April – October 2003:
Latrobe’s Washington
Latrobe's Washington examined architect, engineer and designer
Benjamin Henry Latrobe's significant
contribution to the tradition of public architecture in America. Specifically
the exhibit focused on Latrobe's introduction of pure Greek Revival styles
to the United States - initially at the Bank of Pennsylvania
in Philadelphia, but
later more fully through his role as surveyor of public buildings for
the new national capitol in Washington, DC. Through Latrobe's drawings,
letters, and examples of his realized designs, Latrobe's Washington
revealed an amazing architect whose designs set the precedent for public
architecture in this country for the next two hundred years – and
created a style of public buildings that most Americans can today immediately
identify.
February - March 2003:
Freedom: A History of US
The Gilder Lehrman Institute of American History and the Meserve-Kunhardt
Collection presented a joint exhibition at Decatur House that documented
and illustrated critical figures, events, and issues in Americans history
from its founding through the Second World War.
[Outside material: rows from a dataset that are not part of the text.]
## CdMg2Bi2 [P-3m1, No. 164]
ML-r²SCAN+rVV10 results
interband ε2 averaged over 800–2500 nm: 3.4

## Sr2MgIr3Ga4 [P-4m2]
ML-r2SCAN meta-GGA results
interband ε2 averaged over 800–2500 nm: 42.0

## CaCoBi2 [P4/nmm]
ML-r²SCAN+rVV10 results
interband ε2 averaged over 800–2500 nm: 24.3

## HfTi2NiCu2Al3 [Amm2, No. 38]
ML-r2SCAN meta-GGA results
interband ε2 averaged over 800–2500 nm: 41.1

Featuring rare and unique
documents such as a first draft and final official copy of the Constitution
of the United States; autographed manuscript letters and documents from
Presidents Washington, Lincoln, Roosevelt, and Jefferson as well as eminent
leaders of the nation, among them Frederick Douglass and Harriet Beecher
Stowe; and historical broadside, the exhibition came to Decatur House
conjunction with the premiere of the PBS series "Freedom: A History
of US."
September 2002 – January
2003
Marie Beale: Antiquarian, Ambassadress and Adventuress
Decatur House opened the inaugural exhibit of its newly-completed exhibit
galleries by saluting the home’s last private resident, Marie
Beale. Beale, who forever ensured the preservation of Decatur House
by bequeathing it to the National Trust, established herself as one of
the leaders of Washington society in the first half of the 20th century.